WHAT THE TASK ASKS: In one to three sentences, explain on what grounds the film review says that Luke Scott "is not a bad director".

PASSAGE TO READ:
-------

Even with all that star power in the film, it comes across very flat. The film doesn’t know if it wants to be a thriller, an action movie, or drag us on with a lot of technobabble that goes nowhere. The final act of the movie seemingly comes out of nowhere and rushes to a high-octane battle filled with car chases, shootouts, and kung-fu fights. Like many summer movies, the final act is rushed negating everything built up in the previous two-thirds, and the twist could be seen from a mile away.
Is the movie completely terrible? Well, sort of. Luke Scott is not a bad director as evidence by his second unit work on his father’s films Exodus: Gods and Kings and The Martian. The film’s cinematography is also excellent. The scenes showing the countryside when they are outside the complex are brilliantly shot. Many of the scenes within Morgan’s cell also have a great claustrophobic feel as well. Kate Mara continues to rebound from Fantastic Four well. Her portrayal as the risk management consultant for the corporation had the right amount of pragmatism and icy demeanor as well. The supporting cast also does a pretty good job, especially Rose Leslie as she is given the most to do in her one on one scenes with Morgan. However, all the pretty shots and good performances don’t outweigh the bloated plot, poor writing, and terrible ending.
If you want to see a film about the existential debate about creating life and showcasing how bad the outcome could be, go and rent Ex Machina.

-------

DATA:
Computed values

Within PW91, rhombohedral AgTlGe₂O₆ [R3̄] (remark: doubtful) is found to have a hole mass (harmonic mean over directions) of 2.319 m_e. Within GFN1-xTB (tight binding), monoclinic GeSi₂N₄ [Pm] (4.5 GPa) is found to have a hole mass (harmonic mean over directions) of 2.006 m_e.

DFT results

Crystal	Space group	System	Theory	Remark	Result	observed
half-Heusler LiGaSi	-	-	r²SCAN	-	effective e33 along the optimum direction 0.15 C/m²; max. longitudinal piezo coefficient d 1.1 pC/N; largest piezoelectric shear constant d 2.0 pC/N; absolute value of the hydrostatic piezoelectric charge coefficient 0.0 pC/N; largest longitudinal piezoelectric voltage constant 6.5 mV m/N; max. thickness-mode k² 0.1 %	-
claudetite (arsenic(III) oxide)	No. 14	-	r2SCAN+rVV10	-	ω_max 857 cm^-1; maximum ωLO(Γ) 857 cm^-1; average phonon frequency 355 cm^-1; first-moment Debye temperature 682 K; width of the largest phonon bandgap 93 cm^-1; energy of zero-point lattice vibrations 66.1 meV per atom	As2O3 (phase not stated): Debye temperature = 140 K (calorimetric)
trigonal AgZnGaF6	No. 163	-	r²SCAN	-	frequency of the strongest IR mode 370 cm^-1; highest infrared intensity among the vibrational modes 702 km/mol; summed IR intensity ΣI_IR 1831 km/mol; maximum polar-mode LO frequency ωLO 534 cm^-1	-
rhombohedral Ca2NiTiO6	No. 148	-	r2SCAN+U	-	average on-site force constant of Ca 113 N/m; average on-site force constant of Ni 527 N/m; average on-site force constant of Ti 292 N/m; average on-site force constant of O 199 N/m	-
monoclinic LaY3O6	No. 5	electrons as charge carriers	HSE06+SOC	-	Seebeck coefficient S at room temperature and doping concentration 1e+18 cm⁻³ -419 μV K⁻¹; Seebeck coefficient S at room temperature and doping concentration 1e+19 cm⁻³ -228 μV K⁻¹; Seebeck coefficient S at room temperature and doping concentration 1e+20 cm⁻³ -77 μV K⁻¹; Seebeck coefficient S at room temperature and doping concentration 1e+21 cm⁻³ -10 μV K⁻¹	-
monoclinic La2SnSe4	No. 12	-	r2SCAN and r2SCAN+rVV10	-	maximum polar-mode LO frequency ωLO 216 cm^-1	-
monoclinic In2Sn3S7	No. 11	-	r²SCAN	-	frequency of the strongest IR mode 143 cm^-1; highest infrared intensity among the vibrational modes 1810 km/mol; summed IR intensity ΣI_IR 7703 km/mol; maximum polar-mode LO frequency ωLO 320 cm^-1	-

-------

ANSWER SECTION: The film review bases this on Luke Scott's second unit work on his father's films Exodus: Gods and Kings and The Martian.